With the umbrella term interpretive policy analysis being home to both interpretive-hermeneutic and poststructuralist approaches, advocates of this post-positivist kind of research have been very prolific in developing conceptions of myths. While most of them treat myths as particular form of narrative, they differ in whether they restrict the notion of myth to origin stories, in what these myths do, and whether they are consciously employed by political actors. Others treat myths as discursive context or horizon to which single discourses have to relate to in order to appear plausible. They all stress how myths serve the legitimation of certain institutions or courses of action.
These differing concepts, the chapter argues, need not be restricted to domestic policymaking, but could easily be applied to the field of International Relations. A myth analysis drawing from IPA could then be structured by three guiding questions: a first reflexive one that encourages the author to clarify her epistemological premises and thereby her notion of agency in discourse and myth-telling; a second one that differentiates between different forms of myths; and a last one that focuses on what a particular myth does in a particular context.
Notes
1. The term constructionism is used widely in the sociology of social problems. Synonymously, one could talk of social constructivism.
2. The argumentative turn in policy analysis and planning is the title of a collected volume by Fischer and Forester (1993) that introduced postpositivism in policy analysis. Argumentative policy analysis serves as an umbrella term for some authors, while others use the term interpretive policy analysis synonymously. This is also reflected in the name of their international conferences—IPA.
3. Personalised myths are not always ‘heroic’ in the positive sense, however, as the example of the warlord myth shows; cf. Goetze (Chap. 7) on warlords and states. Dany and Freistein (Chap. 12) argue that heroic deeds can also be attributed to collectives such as civil society organisations in global governance.
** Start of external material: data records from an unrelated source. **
DFT results

Crystal  Symmetry  System  Theory  Remark  Result
(101) surface of α-cristobalite SiO2 with 4.9 single Si-OH groups per nm²  -  reaction OH* + BuSH → SBu* + H2O (BuSH = butanethiol), 1.63 nm² cell, gas at 10 Pa  transition-state theory on optB88-vdW//r2SCAN+rVV10  r2SCAN+rVV10 missed its lab check on sticking probabilities  log10 of the net rate per site in s⁻¹ at 150 °C, for this reaction in the absence of competing ones -10.7; log10 of the net rate per site in s⁻¹ at 250 °C, for this reaction in the absence of competing ones -9.0; log10 of the net rate per site in s⁻¹ at 350 °C, for this reaction in the absence of competing ones -7.8; log10 of the net rate per site in s⁻¹ at 450 °C, for this reaction in the absence of competing ones -6.9
calcium-doped HfO2, monoclinic P21/c polymorph, 3.12% cation-site substitution, 1.56% of O sites vacant as compensation  -  clamped to the polar phase's (111) plane at +2% biaxial strain, in its own lowest orientation, one quasi-random Hf31CaO63 cell  LDA  not checked against measurements  pseudocubic lattice parameter, shortest axis 4.895 angstrom; intermediate pseudo-cubic cell parameter 5.054 angstrom; max(apc, bpc, cpc) 5.267 angstrom
dissociation of adsorbed CH3CC into adsorbed CH2CC and H on the Al/Ir-terminated IrAl(110) surface  -  -  harmonic transition-state theory on RPBE//rev-vdW-DF2  -  log10(kf/s⁻¹) at 200 °C 3.1; log10(kf/s⁻¹) at 300 °C 4.8; log10(kf/s⁻¹) at 400 °C 6.0; log10 of the reverse rate coefficient in s⁻¹ per surface site at 300 °C, for unit coverages of the reacting species 5.7
capacitor stack at 0 V (film: wurtzite Al0.67Sc0.33N (0001), both electrodes: Ru (0001))  -  8 cation planes thick, ordered alloy with zigzag chains of the rarer cation, hcp Ru strained to fit the film, abrupt single-domain model, at the interface that the polarization points away from  r2SCAN+rVV10  not checked against measurements  areal density of contacts between scandium in the film and ruthenium in the electrode 13.3 per nm²; min. contact length (film Sc to electrode Ru) 2.70 angstrom; avg. contact length, film Sc to electrode Ru 3.13 angstrom
amorphous In2O3  -  O atom (bonded to 4 In; 2.45 Å from the defect) at interstitial H (charge -1; as H on metal; nearest metals In at 1.9 Å, In at 2.0 Å, In at 2.8 Å, In at 2.8 Å and In at 3.3 Å)  r2SCAN  such values missed their lab check; a learned potential made the glass; usually not the lowest form at this charge  ¹⁷O C_Q -2.83 MHz; EFG tensor asymmetry 0.47
the bcc W(110) / one sheet of graphene / fcc Cu(111) junction  -  listed from the bottom up, matched at 7:9:9 surface cells, strained by up to 2.6%, each crystal's close-packed rows turned from the last one's by 6° then 0°, taking the sheet's zigzag rows  rev-vdW-DF2  the same calculation in r2SCAN missed its lab check; an idealized interface  work of adhesion (between the lower W and the graphene) 1.21 J/m²; work of adhesion (between the graphene and the upper Cu) 0.64 J/m²
Fe  Im-3m  N–vacancy complex, ferromagnetic, vacancies in equilibrium, under 1 bar each of NH3 and H2, if no compound forms  RPBE  not checked against measurements  common logarithm of the equilibrium N-to-host atom ratio in solid solution at 100 °C -26.6; common logarithm of the equilibrium N-to-host atom ratio in solid solution at 400 °C -13.8; common logarithm of the equilibrium N-to-host atom ratio in solid solution at 800 °C -7.7
reaction Si(OH)3-SiH3 + HF2⁻ (Si-Si cleavage, aqueous, Si cluster model)  -  4 further explicit waters, etchant at 1 mol/L, associative path  ωB97M-V/C-PCM//B3LYP-D4  this method missed its lab check  Gibbs energy change ΔG for forming the prereaction complex from the separated reactants at 25 °C 1.8 kJ/mol; ΔG of TS1 for Si-F bond formation at 25 °C with respect to the separate reactants 45.2 kJ/mol; ΔGIM relative to the sum of the isolated reactants (adduct intermediate, T = 25 °C) 20.1 kJ/mol; G_rel of TS2 (Si–Si scission + 3 H transfers, 25 °C, zero at isolated reactants) 43.5 kJ/mol; Gibbs energy ΔG of the post-reactive complex relative to the reactants at infinite separation (25 °C) -118.7 kJ/mol
dissociative ionization of gaseous TiCl(NH2)2 into Ti(NH2)2 + Cl⁺ + 2 e⁻ by electron impact  -  -  CCSD(T)//ωB97X-D3(BJ)  not checked against measurements  0 K thermochemical limit for the reaction 18.05 eV
scission of Al(CH3)2BrCl* into Al(CH3)2Cl* and Br* on γ-TiAl(110) terminated by Al  -  -  optB88-vdW//rev-vdW-DF2  this method puts whole depositions too far uphill  ΔE_rxn (species adsorbed separately) 0.02 eV
InP  -  Co interstitial defect (Co_i)  DD-RSH-CAM  -  nearest-neighbour Co–P distance, charge state +2 2.47 angstrom; nearest-neighbour Co–P distance, charge state +1 2.47 angstrom
GaN  -  substitutional Pt on the Ga site (PtGa), charge 0, spin 3/2, about C3v symmetry, nucleus: Ga with 4 N at 1.94 to 1.95 Å, 3.22 Å from the atom with the most spin, mean of 3 alike  PBEsol on HSE06 geometries  -  ⁶⁹Ga quadrupole coupling constant 4.71 MHz; spin density integrated over the atom's Voronoi cell 0.010 electrons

4. Cf. Bliesemann de Guevara (Chap. 2) on the myths of ‘1648’ (the Peace of Westphalia) and ‘1919’ (the birth of the IR discipline).
5. Cf. Kühn (Chap. 8) on Afghanistan as ‘graveyard of empires’.
6. Yanow (1992) develops the notion of ‘verboten goal’ leaning on Harold Garfinkel’s ‘publicly unmentionable goal’.
7. On the methodical challenges of studying myths, cf. Müller (Chap. 6).
8. Kossler (2014) demonstrates how development as a concept is itself a myth.